§7

And so, at last, the doors of my prison were opened, and I was free. The solitude of my smallish room and the quiet half-secret interviews with my one friend, Ogaryóv, were now exchanged for a noisy family of six hundred members. In a fortnight, I was more at home there than I had ever been, from the day I was born, in my father’s house.

But even here my father’s house pursued me, in the shape of a footman whom my father sent with me to the University, especially when I walked there. I spent a whole term in trying to dodge this escort, and was formally excused from it at last. I say “formally,” because my valet Peter, who was entrusted with this duty, very soon realised, first, that I disliked being escorted, and secondly, that he himself would be much better off in various places of amusement than in the entrance-hall of my lecture-room, where he had no occupation except to exchange gossip and pinches of snuff with the two porters. What was the motive of this precaution? Was it possible that Peter, who had been liable all his life to drinking-bouts that lasted for days, could keep me straight? I don’t suppose my father believed that; but, for his own peace of mind, he took measures—ineffective, indeed, but still measures—much in the way that freethinkers keep Lent.
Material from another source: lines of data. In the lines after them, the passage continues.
# Machine-learning estimates for real and hypothetical materials (not first-principles results)

Formula  Space group  Case  Method  Remark  Result
pyrochlore lanthanum stannate  -  -  ML-r2SCAN  -  G-modulus 87 GPa
Ra₈Tb₄Ta₃NbO₂₄  P4₂/mmc  -  ML-r2SCAN  -  static dielectric constant κ 46.4
Ba₂MgGa₂P₄  C2/m  germanium at the phosphorus position (Ge_P)  ML-r2SCAN with HSE06 band edges  further charges may be stable  (+/0) defect level above the top of the valence band 0.17 eV
Hf₈C₄N₃  C2/m  neutral nitrogen-site vacancy (V_N), nitrogen-rich environment  ML-r2SCAN  -  formation enthalpy 3.64 eV
Pa-3 MgTe2(110) on F-43m SiGe(110)  -  -  ML-r2SCAN+rVV10 with HSE06 band edges  -  ΔE_v (MgTe₂ relative to SiGe) -0.80 eV
Ta₃Ir₄Al  P4/mmm  -  ML-r2SCAN  -  plasma frequency 6.66 eV
Si₂OPSeF(2 0 3) surface  Pca2₁  -  ML-r2SCAN+rVV10  -  E_surf 0.31 J m⁻²
a-Ta₂O₅–ZrO₂–Al₂O₃ (51.2 mol% Ta₂O₅, 45 mol% ZrO₂, 3.9 mol% Al₂O₃)  -  -  ML-r2SCAN+rVV10  a learned potential made the glass  energy of formation -3.20 eV atom⁻¹
PdIr₂S₄(1 0 0) surface  P2₁/c  -  ML-r2SCAN+rVV10  -  ionization energy 5.45 eV
Y₃O₄Br  Cmcm  lanthanum at the yttrium position (La_Y)  ML-HSE06  further charges may be stable  (0/-) defect level above the top of the valence band 5.71 eV
AuGaZrO₄  P2/c  -  ML-r2SCAN  -  hole effective mass 0.86 m_e
Al₄Si₂Sn₆Bi₃As  C2  V_As migration, path: the easiest  ML-HSE06 on a learned potential's paths  -  migration barrier E_m 1.93 eV
body-centered cubic Na(100)/hexagonal NbSe₂(0001) junction  -  -  ML-r2SCAN+rVV10  this method failed a lab check  ideal work of separation (W_sep) 1.48 J m⁻²
molybdenum containing dissolved technetium at 600 kelvin  -  -  ML-r2SCAN  -  Gibbs free energy of grain boundary segregation -0.37 eV
MgCN2  R-3m  -  ML-r2SCAN  -  optical dielectric constant 3.20
FeCu3Ag8Br12  P-3m1  -  ML-r2SCAN+rVV10  -  hole effective mass 1.64 m_e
Formula	Theory	Remark	Electron Schottky barrier [eV]
WB2 on Si(001), with segregated W	ML-r²SCAN with HSE06 band edges	this method failed a lab check	0.5
Pd2Ga in contact with diamond(110)	ML-r²SCAN with HSE06 band edges	this method failed a lab check	4.1
ZrGe in contact with SiGe(100)	ML-r²SCAN with HSE06 band edges	this method failed a lab check	0.6
Zr2Pd in contact with AlGaAs2(110)	ML-r²SCAN with HSE06 band edges	this method failed a lab check	0.7
LaZn5 on GaN(000-1)	ML-r²SCAN with HSE06 band edges	this method failed a lab check	1.1
Hf5Ge3 in contact with β-Ga2O3(010)	ML-r²SCAN with HSE06 band edges	this method failed a lab check	0.1
Ag3Sn in contact with diamond(100)	ML-r²SCAN with HSE06 band edges	this method failed a lab check	4.4
Ti2Ga on ZnO(0001)	ML-r²SCAN with HSE06 band edges	this method failed a lab check	-0.7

compound, functional, remark, Young modulus [GPa]
41.8Al2O3·29.8TeO2·28.4SiO2 glass, ML-r2SCAN+rVV10, a learned potential made the glass, 93
Ni59Si41 glass, ML-r²SCAN, a learned potential made the glass; the modulus is about 15% above a fully relaxed glass's, 148
Ta0.66Hf0.34O2.16N0.114 glass, ML-r2SCAN+rVV10, a learned potential made the glass, 113
amorphous Si66Al18P16 oxide, ML-r2SCAN+rVV10, a learned potential made the glass, 67
53Sc2O3·27La2O3·20B2O3 glass, ML-r2SCAN+rVV10, a learned potential made the glass, 102
amorphous Ge42Sb9Se33S16, ML-r2SCAN+rVV10, a learned potential made the glass, 30
Ge62Sb17Se21 glass, ML-r2SCAN+rVV10, a learned potential made the glass, 50
amorphous In53Ga25W22 oxide, ML-r2SCAN+rVV10, a learned potential made the glass, 87
57ZnO·43SiO2 glass, ML-r2SCAN+rVV10, a learned potential made the glass, 76
Sn14Te67Se19 glass, ML-r2SCAN+rVV10, a learned potential made the glass, 20
46.4TiO2·30.9SiO2·19.6WO3·3.1Ga2O3 glass, ML-r2SCAN+rVV10, a learned potential made the glass, 65
amorphous Ge20Sb32Te44Se4, ML-r2SCAN+rVV10, a learned potential made the glass, 24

This is a characteristic feature of the old system of education in Russia. Till I was seven, I was not allowed to come downstairs alone—the flight was rather steep; and Vyéra Artamónovna went on bathing me till I was eleven. It was of a piece with this system that I should have a servant walking behind me to College, and should not be allowed, before I was twenty-one, to be out later than half-past ten. I was never really free and independent till I was banished; but for that incident, the system would probably have gone on till I was twenty-five or thirty-five.